2 Light Transport Simulation

As illustrated in Fig. 2, light transport is simulated by tracing rays to create paths that connect the light sources and the camera sensor through a three-dimensional scene that is represented by surfaces and scattering properties of the materials and volumes of participating media. Light transport is ruled by an integral equation: the incident radiance

$$\begin{aligned} L_i(x, \omega ) = L_e(x, \omega ) + L_r(x, \omega ) \end{aligned}$$
(1)

is the sum of the emitted radiance \(L_e\) and the reflected radiance \(L_r\) in direction \(\omega \). The following equations show four equivalent ways to formulate the reflected radiance \(L_r\) in a point x in direction \(\omega _r\) and Fig. 2 illustrates the corresponding sampling techniques:

$$\begin{aligned} {L_r(x, \omega _r)} \nonumber \\&= \int \limits _{{\mathcal S}^2_-(x)} L_i(x, \omega ) f_r(\omega _r, x, \omega ) \cos \theta _{x} d\omega \end{aligned}$$
(2)
$$\begin{aligned}&= \int \limits _{\partial V} L_i(x, \omega ) f_r(\omega _r, x, \omega ) \cos \theta _x \frac{\cos \theta _{y}}{|x - y|^2} V(x, y) dy \end{aligned}$$
(3)
$$\begin{aligned}&= \lim _{r(x) \rightarrow 0} \int \limits _{\partial V} \int \limits _{{\mathcal S}^2_-(y)} \frac{1_{B(r(x))}\bigl (x, h(y, \omega )\bigr )}{\pi r(x)^2} L_i\bigl (h(y, \omega ), \omega \bigr ) \cdot \nonumber \\&\quad \quad \quad \quad \quad \quad \quad \cdot f_r\bigl (\omega _r, h(y, \omega ), \omega \bigr ) \cos \theta _y d\omega dy \end{aligned}$$
(4)
$$\begin{aligned}&= \lim \limits _{r(x) \rightarrow 0} \int \limits _{{\mathcal S}^2_-(x)} \frac{\int _{\partial V} 1_{B(r(x))}\bigl (x, x'\bigr ) w(x, x') L_i(x', \omega ) f_r(\omega _r, x, \omega ) \cos \theta _{x'} dx'}{\int _{\partial V} 1_{B(r(x))}\bigl (x, x', r(x)\bigr )w(x, x') dx'} d\omega \end{aligned}$$
(5)

Here, the ray tracing function \(h(y, \omega )\) determines the closest point of intersection of the scene surface and a ray starting in the point y traced into direction \(\omega \).
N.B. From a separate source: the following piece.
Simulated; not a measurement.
{"formula": "ErNiSb", "space_group": "F-43m", "property": "relaxed structure and formation energy", "method": {"name": "r²SCAN", "program": "our DFT code", "known_error": "On compounds of trivalent lanthanides with 4f in the core in our tests, it missed measured volumes by 1.5% and five formation enthalpies by 0.1 eV per atom on average. Its competing phases and elements may have used one too. Put on one zero, their energies agreed within 0.13 meV per atom in nine of ten, but about one magnetic run in fifty ended in another state."}, "notes": ["A learned potential took the relaxation's first steps, and DFT finished it. No distortion of lower symmetry was looked for, except any that an order of spins or orbitals brings, so the crystal may be unstable against one.", "The values with spin–orbit coupling rest on a further run, with no atom moved. All the others leave it out.", "The hull is built from a list of measured and predicted phases of these elements, in the same method. Most of those were relaxed by a learned potential and then loosely by DFT, which in a few left the potential's cell as it was.", "The formation energy is relative to hcp Er, ferromagnetic fcc Ni and rhombohedral Sb.", "Er is calculated as trivalent, with its 4f electrons held in the core, so their moment and levels are left out. Its PAW file is pslibrary's, regenerated with an added f projector that was set by agreement with VASP.", "Holding 4f in the core leaves false steps in formation energy from one lanthanide to the next. The energy above the hull mostly cancels these steps. A frozen 4f shell overstates the lanthanides' contraction. In our r²SCAN tests against measured cells, insulators' volumes were typically 2% too large with Pr or Nd and 1 to 2% too small with Dy to Tm, against 0.5% too large with Y, La or Lu.", "Its values with spin–orbit coupling are our DFT code's without it, plus the changes that VASP finds in r²SCAN, since our DFT code can't add it with our PAW files that hold 4f electrons in the core."], "caution": "Some of these results are doubtful; see the notes after them.", "structure": {"cell": {"a": 6.268}, "sites": [["Er", "4a", 0, 0, 0], ["Ni", "4c", 0.25, 0.25, 0.25], ["Sb", "4b", 0.5, 0.5, 0.5]], "relaxed_in": "r²SCAN", "before_relaxation": {"source": "a measured one from the Crystallography Open Database", "space_group": "F-43m", "cell": {"a": 6.271}, "sites": [["Er", "4a", 0, 0, 0], ["Ni", "4c", 0.25, 0.25, 0.25], ["Sb", "4b", 0.5, 0.5, 0.5]]}}, "values": {"formation_energy_eV_per_atom": -1.017, "energy_above_hull_meV_per_atom": 0, "band_gap_eV": 0.38, "gap_is_direct": false, "least_direct_gap_eV": 1.32, "density_g_per_cm3": 9.38, "volume_Å3_per_atom": 20.52, "magnetic_order_without_4f_moments": "none", "formation_energy_with_spin_orbit_eV_per_atom": -1.013, "band_gap_with_spin_orbit_eV": 0.37, "least_direct_gap_with_spin_orbit_eV": 1.24, "dimensions_of_bonding": 3, "is_polar": false, "nearest_neighbours_Å": {"Er–Ni": 2.71, "Ni–Sb": 2.71}, "neighbours": {"Er": "4 Ni at 2.71 Å and 6 Sb at 3.13 Å", "Ni": "4 Sb at 2.71 Å and 4 Er at 2.71 Å", "Sb": "4 Ni at 2.71 Å and 6 Er at 3.13 Å"}, "lowest_mixture_of_other_formulas": [{"formula": "ErSb", "space_group": "Fm-3m", "share_of_atoms": 0.667, "formation_energy_eV_per_atom": -1.341, "structure_is_from": "the Materials Project"}, {"formula": "Ni", "share_of_atoms": 0.333}], "energy_above_that_mixture_meV_per_atom": -123}, "measured": ["Measured at an unlisted temperature: a = 6.271 Å (Proc. Rare Earth Res. Conf., 11th 2, 642, 1974; COD 1524278). The relaxed volume is 0.1% smaller.", "Measured: volume 20.55 Å³/atom (diffraction)."], "notes_on_the_results": {"notes": ["With a gap as narrow as this crystal's, r²SCAN can put the wrong valley lowest, as it does in Ge.", "Learned potentials relaxed some other structures of this formula and put them higher, and DFT didn't calculate them. The nearest is in space group P6_3/mmc, and is estimated to lie about 60 meV per atom higher.", "The relaxed crystal is itself among the listed phases, one from the Materials Project, and the Materials Project or the COD lists a sample in its space group.", "No moments survive from a start with parallel spins.", "The band gap is indirect, from Γ to X. The least direct gap lies at a point near k = (0.17, 0.06, 0). Here k is in the reciprocal axes of the conventional cell.", "In VASP's r²SCAN, the gap with spin–orbit coupling is 0.37 eV, against 0.38 eV without it.", "Without spin–orbit coupling, a narrow gap in r²SCAN of a compound of Sb, Te, Hg or Tl can be too wide as well as too narrow."]}, "run_times": {"relaxation_and_ground_state": ["Our DFT code, r²SCAN single point, 5 runs (3 atoms): from 6 s (9×9×9 k-mesh) to 9 s (5×5×5 k-mesh, spin-polarised) on 4 vCPUs (AMD EPYC), summing to 36 s.", "Our DFT code, r²SCAN relaxation (3 atoms, 7×7×7 k-mesh, 4 steps): 9 s on 4 vCPUs (AMD EPYC).", "Our DFT code, r²SCAN single point with band energies, 3 runs (3 atoms, 7×7×7 k-mesh): from 7 s (bands at 11 k-points) to 8 s (bands at 73 k-points) on 4 vCPUs (AMD EPYC), summing to 22 s."]}}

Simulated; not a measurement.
{"formula": "AgIn2", "space_group": "I4/mcm", "property": "phonon-limited electrical resistivity", "method": {"name": "Harmonic phonons and their coupling to the electrons by linear response in r²SCAN, without spin–orbit coupling, and then the Boltzmann equation, whose result our own script scales to the converged plasma energy", "program": "dft", "known_error": "In our tests it gave 0.35 to 1.6 times the measured resistivities of 37 compounds, and typically 0.85 times."}, "notes": ["The mesh of phonons stands for a supercell 11 Å wide. The electrons' smearing of 0.4 eV, with which the phonons were calculated, can hide a weak charge-density wave. For the sums over the Fermi surface, the phonons and their coupling were interpolated onto a much denser mesh.", "The resistivity that is given without an axis is the inverse of the conductivity's mean over directions, the mean free path is a mean too, and the plasma energy a root mean square.", "The mean free path isn't scaled to the converged plasma energy, and its convergence with the mesh for the Fermi surface wasn't checked. With an eighth of the points on the mesh for the Fermi surface, the resistivity comes out within 1%, and the wire's differs by under 1%. The full mesh's density of states is within 3% of the converged one. The phonons' own mesh wasn't refined.", "In our tests on 20 superconductors, λ in r²SCAN was typically 1.5 times the value inferred from experiment.", "The remaining notes are on the crystal's structure and ground state.", "A real form can lie above another if it is made at high pressure or temperature. DFT can also misrank two forms, as r²SCAN puts rutile above anatase, and hcp Co above bcc."], "structure": {"cell": {"a": 6.895, "c": 5.658}, "sites": [["Ag", "4a", 0, 0, 0.25], ["In", "8h", 0.1548, 0.6548, 0]], "relaxed_in": "r²SCAN", "starting_structure": "a measured one from the Crystallography Open Database"}, "values": {"resistivity_300K_microohm_cm": 13, "resistivity_by_axis_300K_microohm_cm": {"a": 13, "c": 14}, "resistivity_rise_300K_percent_per_K": 0.34, "resistivity_77K_microohm_cm": 3.0, "resistivity_of_8nm_wire_along_best_of_three_axes_300K_microohm_cm": 25, "current_weighted_mean_free_path_300K_nm": 8.0, "drude_lifetime_300K_fs": 5.6, "electronic_thermal_conductivity_by_wiedemann_franz_300K_W_per_m_K": 56, "plasma_energy_eV": 8.2, "plasma_energy_by_axis_eV": {"a": 8.3, "c": 8.0}, "root_mean_square_fermi_speed_1e6_m_per_s": 1.25, "states_of_both_spins_at_fermi_level_per_eV_per_atom": 0.37, "electron_phonon_coupling_lambda": 0.8, "transport_electron_phonon_coupling": 0.74, "phonon_energy_below_which_half_of_the_transport_coupling_lies_meV": 6.3, "phonon_energy_below_which_half_of_the_resistivity_at_77K_lies_meV": 6.0}, "ground_state": {"method": "r²SCAN", "program": "dft", "energy_above_hull_meV_per_atom": 19, "magnetic_order": "none"}, "notes_on_the_results": {"notes": ["In μΩ cm, the resistivity is 1207 times the transport coupling, λ_tr, over the square of the plasma energy in eV, times 0.99 for how fully 300 K excites the phonons, and times 0.99 for the rest: the current favours the states that scatter least, and the bands change within kT of the Fermi level. The rise with temperature and the value at 77 K are by Ziman's formula, which at 77 K lay 10 to 80% above the full Boltzmann equation in our tests.", "The wire is a square one along c, the best of three directions at right angles, whose walls scatter every electron diffusely. Wires in other directions may differ: in our two tests on cubic metals, they gave up to 7% more in NiAl, and about twice as much in ReO₃.", "The remaining notes are on the crystal's structure and ground state.", "The crystal lies 19 meV per atom above another structure of this formula, one built by analogy with a form of AuIn₂, in space group Fm-3m."]}, "run_times": {"this_property": ["r²SCAN single point, 2 runs (6 atoms): 4 s (4×4×4 k-mesh) and 8 s (9×9×9 k-mesh) on 4 vCPUs (AMD EPYC).", "r²SCAN relaxation (6 atoms, 7×7×7 k-mesh, 5 steps): 10 s on 4 vCPUs (AMD EPYC).", "r²SCAN relaxation (6 atoms, 9×9×9 k-mesh, 4 steps): 7 s on 16 vCPUs (Intel Xeon).", "r²SCAN DFPT electron–phonon coupling with its ground state, Boltzmann resistivity and Eliashberg equations (6 atoms, 6×6×6 k-mesh, 2×2×2 q-mesh, 16×16×16 fine k- and q-mesh): 20 min on 16 vCPUs (Intel Xeon).", "Together these used 5.3 vCPU-hours."]}}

The characteristic function

$$\begin{aligned} 1_{B(r)}(c, x)&:= {\left\{ \begin{array}{ll} 1 &{} \left\Vert c - x \right\Vert _2 < r\\ 0 &{} \text {otherwise.} \end{array}\right. } \end{aligned}$$
(6)

determines whether the point x is inside the ball B with radius r centered at c or, in other words, whether the points c and x are no further apart than the distance r. The sampling techniques are:

 

Forward Path Tracing::

While in reality paths of photons start on emissive surfaces, and the camera sensor measures the ones terminating on its surface, simulations often construct paths backwards. Somewhat counter-intuitively, such a simulation in reverse photon direction is called “forward path tracing”—forward in view direction. Equation (2) integrates radiance over the upper hemisphere \(S_{-}^2\) by multiplying the incident radiance \(L_i\) from the angle \(\omega \) in the point x with the spatio-directional reflectivity \(f_r\) for the two angles in the point x and the cosine between the normal of the surface and the incident ray to account for the change of area of the projected solid angle. Inserting the equation into Eq. (1) and the result back into Eq. (2) allows for subsequently prolonging paths and is known as (recursive) forward path tracing.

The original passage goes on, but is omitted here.